#25986 closed Bug (fixed)
Django crashes on unicode characters in the local part of an e-mail address
Reported by: | Sergei Maertens | Owned by: | Sergei Maertens |
---|---|---|---|
Component: | Core (Mail) | Version: | 1.9 |
Severity: | Normal | Keywords: | |
Cc: | george@…, martin.pajuste@… | Triage Stage: | Accepted |
Has patch: | yes | Needs documentation: | no |
Needs tests: | no | Patch needs improvement: | no |
Easy pickings: | no | UI/UX: | no |
Description
With Python 3.5 and Django 1.9 I'm running into trouble with internationalized e-mail addresses. According to RFC 6532 it is possible to have unicode characters in the e-mail address: https://tools.ietf.org/html/rfc6532.html and this RFC *should* be supported in Python 3.5: https://docs.python.org/3/whatsnew/3.5.html#email. Steps to reproduce are at the bottom of the ticket.

What you need to do:
Using the ticket about Django and unicode characters in e-mail addresses, answer these questions.
(a) Which component is the ticket filed under?
(b) What triage stage does it show?
(c) According to the description, which RFC makes unicode characters possible in an e-mail address?

Supplied material:
Simulation summary

VCr2 [Fd-3m, no. 227]
functional: WC
atomic volume: 12.2 Å3/atom

trigonal Se, +0.8% (11-20) biaxial strain
functional: MACE-MPA-0+D3(BJ) (machine-learned potential)
elastic strain energy: 0.410 meV/atom
⟨σ∥⟩ (tension positive): 0.284 GPa

ScTe [P63/mmc, no. 194], +1.6% biaxial (0001) strain at constant perpendicular cell length
functional: PET-OMat-S (machine-learned potential)
remark: without LO-TO splitting
highest Γ-point phonon frequency: 199 1/cm

Na3Ir3Se5S [Cm, no. 8]
functional: r2SCAN
max. Γ phonon freq. (computed cell): 301.2 1/cm
mixing energy relative to NaIrS2 and NaIrSe2 in the R-3m structure: 5.739 meV/atom

Mn3CuN [P-4m2, no. 115]
functional: HSE06
DOS near EF (about ±0.4 eV): 0.313 states/eV per atom
largest local spin magnetic moment μ_spin: 3.838 μ_B
experimental value: Mn3CuN (tetragonal, P4/mmm): ordered moment 2.85 μB (for Mn, Mn I and II sites, approximate)

Sr4CaO5 [I4/m, no. 87]
functional: HSEsol+SOC
hole conductivity effective mass (directional harmonic mean): 0.867 m₀

LiMgSeCl [R3m, no. 160]
functional: rSCAN
remark: doubtful: it includes the strain energy of another functional's geometry
ΔHf: -1.71 eV per atom

Ge2Sn3S7Se3 [P3m1, no. 156], in the Ti2Sn3S7Se3 lattice
functional: r2SCAN+D3(BJ)
remark: without LO-TO splitting
highest Γ-point phonon frequency: 372 1/cm

Cu5Al [F-43m, no. 216]
functional: HSE06
DOS near EF (about ±0.2 eV): 0.363 states/eV per atom

Sc4CS3 [I4/mmm, no. 139]
functional: r2SCAN
atomic volume: 16.6 Å3/atom

B2PAs [P-4m2, no. 115]
functional: HSE06
atomic volume: 12.5 Å3/atom

Cd3ZnTe3S [Pmm2, no. 25], -2% [001] uniaxial strain
functional: HSE06
calculated VBM–CBM gap: 1.32 eV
r2SCAN predicts that GaN:S (P6_3mc, N_S = 6.1×10²⁰ cm⁻³, substitutional on 1.39% of the N sublattice) (neutral dopants in a periodic supercell, lattice constants fixed at the undoped r2SCAN values, 3m site symmetry) (remark: not checked against measurements) has a mean nearest-neighbor distance of S of 2.256 Å, a shortest nearest-neighbor distance of S of 2.251 Å, a longest nearest-neighbor distance of S of 2.270 Å, a displacement of S from the lattice site of 0.02 Å and a mean nearest-neighbor distance of the replaced atom in the undoped host of 1.948 Å.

DFT results

HfRh4In2Si [P4/mmm], +1% biaxial strain in the (001) plane
functional: r2SCAN-L
calculated band gap: 0.00 eV

Mn2IrCo2PdGa2 [P-4m2]
functional: PET-OMat-S (machine-learned potential)
formation energy: -0.31 eV/atom

BaFeSbO6 [P312], spins ferromagnetic
functional: OFR2
total magnetic moment per atom: 0.33 μB per atom

ScAl2Ga2N5 [Imm2]
functional: r²SCAN
VRH shear modulus G: 84.98 GPa
Young's modulus E in the Hill approximation: 221.7 GPa
Voigt-Reuss-Hill Poisson ratio ν_VRH: 0.304
longitudinal wave speed cL in a polycrystal: 8.270 km/s
polycrystalline transverse sound velocity: 4.385 km/s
Simulation summary

| Compound | Symmetry | Functional | p-type doping limit above the VBM [eV] |
|---|---|---|---|
| CsGaSb2 (cesium gallium antimonide) | #136 | the study of doping limits (r2SCAN+rVV10, against HSE06's band edges) | -0.29 |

Compound; Space group; Case; Method; Calculated smallest direct gap [eV]
Sc4Sr3O9; R-3, no. 148; -; DFT-r2SCAN; 4.219
GaCu2ScO4; P-3m1, no. 164; (0001) biaxial strain, ε = +0.75%; RS-DDH; 3.528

Solution:
(a) Core (Mail)
(b) Accepted
(c) RFC 6532